[peabodylogoa03.jpg]                            
PEABODY ENERGY
Peabody Plaza
701 Market Street
St. Louis, MO 63101-1826
314.342.3400

January 27, 2015

Mr. Glenn L. Kellow
c/o Peabody Energy Corporation
701 Market Street, Suite 701
St. Louis, Missouri 63101-1826
Dear Glenn:
This letter supplements the employment agreement, entered into as of August 21,
2013, between you and Peabody Energy Corporation (the “Employment Agreement”)
and the performance-based restricted stock award agreement, effective September
16, 2013 (the “RSU Agreement”), relating to an award of restricted stock units
under the Company’s 2011 Long-Term Incentive Plan.
1.
Effective January 22, 2015, your position with Peabody Energy Corporation (the
“Company”) will be President and Chief Executive Officer-elect, with the
expectation that you will be appointed Chief Executive Officer of the Company
effective as of the date of the Company’s 2015 annual meeting of shareholders,
which is expected to be held on May 4, 2015. You acknowledge and agree that your
appointment as Chief Executive Officer is consistent with the Company’s
obligations to employ you pursuant to Section 1 of the Employment Agreement.

+ + + + + + +

REQUIRED ACTION - According to the Peabody Energy letter, on what date is the Company's 2015 annual meeting of shareholders expected to be held?

+ + + + + + +

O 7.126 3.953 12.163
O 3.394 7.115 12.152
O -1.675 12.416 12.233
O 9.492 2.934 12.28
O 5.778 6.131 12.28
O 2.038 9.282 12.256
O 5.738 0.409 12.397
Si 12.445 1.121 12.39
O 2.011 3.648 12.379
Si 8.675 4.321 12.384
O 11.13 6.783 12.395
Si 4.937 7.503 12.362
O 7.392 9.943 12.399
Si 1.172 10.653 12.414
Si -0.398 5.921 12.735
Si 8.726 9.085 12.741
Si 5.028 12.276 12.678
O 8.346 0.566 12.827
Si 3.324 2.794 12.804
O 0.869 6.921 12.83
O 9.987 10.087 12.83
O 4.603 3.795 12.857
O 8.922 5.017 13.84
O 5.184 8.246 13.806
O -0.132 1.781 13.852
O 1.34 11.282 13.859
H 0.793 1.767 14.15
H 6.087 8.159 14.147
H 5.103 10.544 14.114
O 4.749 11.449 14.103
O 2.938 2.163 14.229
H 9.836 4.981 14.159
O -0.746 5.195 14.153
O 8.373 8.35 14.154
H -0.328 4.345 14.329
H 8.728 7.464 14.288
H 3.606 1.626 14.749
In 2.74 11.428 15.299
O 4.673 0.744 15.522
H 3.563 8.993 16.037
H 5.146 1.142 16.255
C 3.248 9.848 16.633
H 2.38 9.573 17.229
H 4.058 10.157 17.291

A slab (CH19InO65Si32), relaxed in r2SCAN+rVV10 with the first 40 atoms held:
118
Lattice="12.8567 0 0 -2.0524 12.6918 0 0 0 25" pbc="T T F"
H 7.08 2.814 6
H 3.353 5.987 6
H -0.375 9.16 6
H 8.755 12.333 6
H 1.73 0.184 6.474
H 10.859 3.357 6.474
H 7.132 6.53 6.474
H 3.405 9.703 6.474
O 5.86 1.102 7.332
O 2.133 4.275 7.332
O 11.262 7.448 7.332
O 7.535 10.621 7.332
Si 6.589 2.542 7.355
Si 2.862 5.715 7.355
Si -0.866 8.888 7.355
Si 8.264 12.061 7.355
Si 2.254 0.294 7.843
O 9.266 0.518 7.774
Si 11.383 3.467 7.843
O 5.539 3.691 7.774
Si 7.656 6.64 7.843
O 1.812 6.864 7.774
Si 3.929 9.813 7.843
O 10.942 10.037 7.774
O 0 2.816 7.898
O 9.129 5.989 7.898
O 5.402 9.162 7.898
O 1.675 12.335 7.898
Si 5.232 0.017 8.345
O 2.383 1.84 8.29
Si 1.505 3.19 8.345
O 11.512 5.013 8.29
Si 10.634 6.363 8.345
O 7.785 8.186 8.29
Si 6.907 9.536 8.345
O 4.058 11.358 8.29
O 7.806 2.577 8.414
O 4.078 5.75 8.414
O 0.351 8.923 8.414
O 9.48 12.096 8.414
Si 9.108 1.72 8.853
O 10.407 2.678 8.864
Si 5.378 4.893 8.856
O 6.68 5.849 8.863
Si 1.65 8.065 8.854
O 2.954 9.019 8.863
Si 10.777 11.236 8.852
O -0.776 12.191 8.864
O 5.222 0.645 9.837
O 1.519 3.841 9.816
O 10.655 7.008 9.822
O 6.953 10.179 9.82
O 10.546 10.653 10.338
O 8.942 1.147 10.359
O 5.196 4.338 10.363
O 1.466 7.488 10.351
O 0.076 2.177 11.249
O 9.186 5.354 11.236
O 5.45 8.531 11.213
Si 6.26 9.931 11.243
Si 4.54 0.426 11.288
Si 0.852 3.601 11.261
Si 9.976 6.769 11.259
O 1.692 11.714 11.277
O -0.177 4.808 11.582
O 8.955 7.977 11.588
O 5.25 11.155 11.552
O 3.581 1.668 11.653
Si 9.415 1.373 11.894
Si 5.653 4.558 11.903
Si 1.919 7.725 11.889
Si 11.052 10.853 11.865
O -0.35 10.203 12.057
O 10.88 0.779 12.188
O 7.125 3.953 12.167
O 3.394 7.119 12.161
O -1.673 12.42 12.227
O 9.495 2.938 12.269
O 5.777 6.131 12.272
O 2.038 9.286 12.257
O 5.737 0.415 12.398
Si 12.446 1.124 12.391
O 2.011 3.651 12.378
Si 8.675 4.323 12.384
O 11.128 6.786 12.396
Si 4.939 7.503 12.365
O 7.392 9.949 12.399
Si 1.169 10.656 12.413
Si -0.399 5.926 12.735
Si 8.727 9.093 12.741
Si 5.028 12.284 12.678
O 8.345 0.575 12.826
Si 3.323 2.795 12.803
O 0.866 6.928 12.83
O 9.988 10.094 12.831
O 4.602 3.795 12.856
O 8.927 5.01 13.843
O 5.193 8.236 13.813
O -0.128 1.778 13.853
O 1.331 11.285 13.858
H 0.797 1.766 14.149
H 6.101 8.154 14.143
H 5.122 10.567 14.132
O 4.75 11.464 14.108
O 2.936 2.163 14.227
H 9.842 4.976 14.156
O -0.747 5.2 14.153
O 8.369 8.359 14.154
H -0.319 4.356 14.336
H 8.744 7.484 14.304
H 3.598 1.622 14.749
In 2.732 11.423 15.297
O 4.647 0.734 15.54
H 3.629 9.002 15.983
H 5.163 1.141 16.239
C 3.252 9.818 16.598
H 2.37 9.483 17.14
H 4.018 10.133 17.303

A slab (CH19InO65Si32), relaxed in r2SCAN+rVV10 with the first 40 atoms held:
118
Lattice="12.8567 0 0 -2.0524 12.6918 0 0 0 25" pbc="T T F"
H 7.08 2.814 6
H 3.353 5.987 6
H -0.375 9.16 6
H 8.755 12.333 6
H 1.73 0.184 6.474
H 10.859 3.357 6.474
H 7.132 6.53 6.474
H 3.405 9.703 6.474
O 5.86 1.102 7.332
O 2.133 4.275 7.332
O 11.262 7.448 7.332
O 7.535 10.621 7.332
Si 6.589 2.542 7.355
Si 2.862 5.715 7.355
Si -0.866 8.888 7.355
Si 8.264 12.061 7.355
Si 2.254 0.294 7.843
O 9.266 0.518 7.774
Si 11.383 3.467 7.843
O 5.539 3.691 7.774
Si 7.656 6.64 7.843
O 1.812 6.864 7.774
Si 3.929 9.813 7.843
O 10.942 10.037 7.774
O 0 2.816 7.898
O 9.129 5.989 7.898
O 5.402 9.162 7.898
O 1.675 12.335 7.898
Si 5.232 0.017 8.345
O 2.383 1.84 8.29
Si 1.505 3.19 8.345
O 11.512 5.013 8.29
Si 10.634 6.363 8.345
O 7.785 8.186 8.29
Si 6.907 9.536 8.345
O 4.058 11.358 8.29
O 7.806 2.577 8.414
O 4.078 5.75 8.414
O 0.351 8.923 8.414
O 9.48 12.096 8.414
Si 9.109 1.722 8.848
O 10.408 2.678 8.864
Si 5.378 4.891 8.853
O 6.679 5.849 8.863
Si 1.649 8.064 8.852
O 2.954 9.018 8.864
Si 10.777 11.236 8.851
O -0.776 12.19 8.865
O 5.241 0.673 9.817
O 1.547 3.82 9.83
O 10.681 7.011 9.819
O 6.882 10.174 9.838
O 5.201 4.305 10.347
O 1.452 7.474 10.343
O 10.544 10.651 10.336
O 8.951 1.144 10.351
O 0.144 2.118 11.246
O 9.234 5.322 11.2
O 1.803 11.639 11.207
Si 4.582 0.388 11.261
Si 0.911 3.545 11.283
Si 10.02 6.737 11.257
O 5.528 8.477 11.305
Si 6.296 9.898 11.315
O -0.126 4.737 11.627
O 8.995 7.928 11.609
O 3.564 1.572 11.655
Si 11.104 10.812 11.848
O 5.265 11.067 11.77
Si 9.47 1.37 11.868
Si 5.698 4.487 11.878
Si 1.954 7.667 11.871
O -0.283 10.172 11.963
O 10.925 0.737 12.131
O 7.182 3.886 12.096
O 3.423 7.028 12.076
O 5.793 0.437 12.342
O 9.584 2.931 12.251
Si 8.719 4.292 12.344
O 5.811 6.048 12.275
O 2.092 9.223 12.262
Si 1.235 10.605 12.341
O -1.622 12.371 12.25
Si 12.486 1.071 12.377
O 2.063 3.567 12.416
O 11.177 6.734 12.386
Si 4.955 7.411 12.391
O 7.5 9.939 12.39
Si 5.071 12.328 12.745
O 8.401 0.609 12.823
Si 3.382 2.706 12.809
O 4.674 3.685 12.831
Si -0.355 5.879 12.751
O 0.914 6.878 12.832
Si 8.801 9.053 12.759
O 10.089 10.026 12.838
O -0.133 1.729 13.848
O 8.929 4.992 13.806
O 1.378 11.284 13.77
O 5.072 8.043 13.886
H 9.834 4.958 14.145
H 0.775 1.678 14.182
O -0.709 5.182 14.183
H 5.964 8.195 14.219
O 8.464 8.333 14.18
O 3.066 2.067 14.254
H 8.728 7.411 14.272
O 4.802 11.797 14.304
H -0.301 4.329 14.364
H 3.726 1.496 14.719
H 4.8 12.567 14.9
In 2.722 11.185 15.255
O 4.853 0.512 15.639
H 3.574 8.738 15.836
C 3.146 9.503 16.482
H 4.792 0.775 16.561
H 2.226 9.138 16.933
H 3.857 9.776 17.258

+ + + + + + +

RESULT FOR THIS EXERCISE - May 4, 2015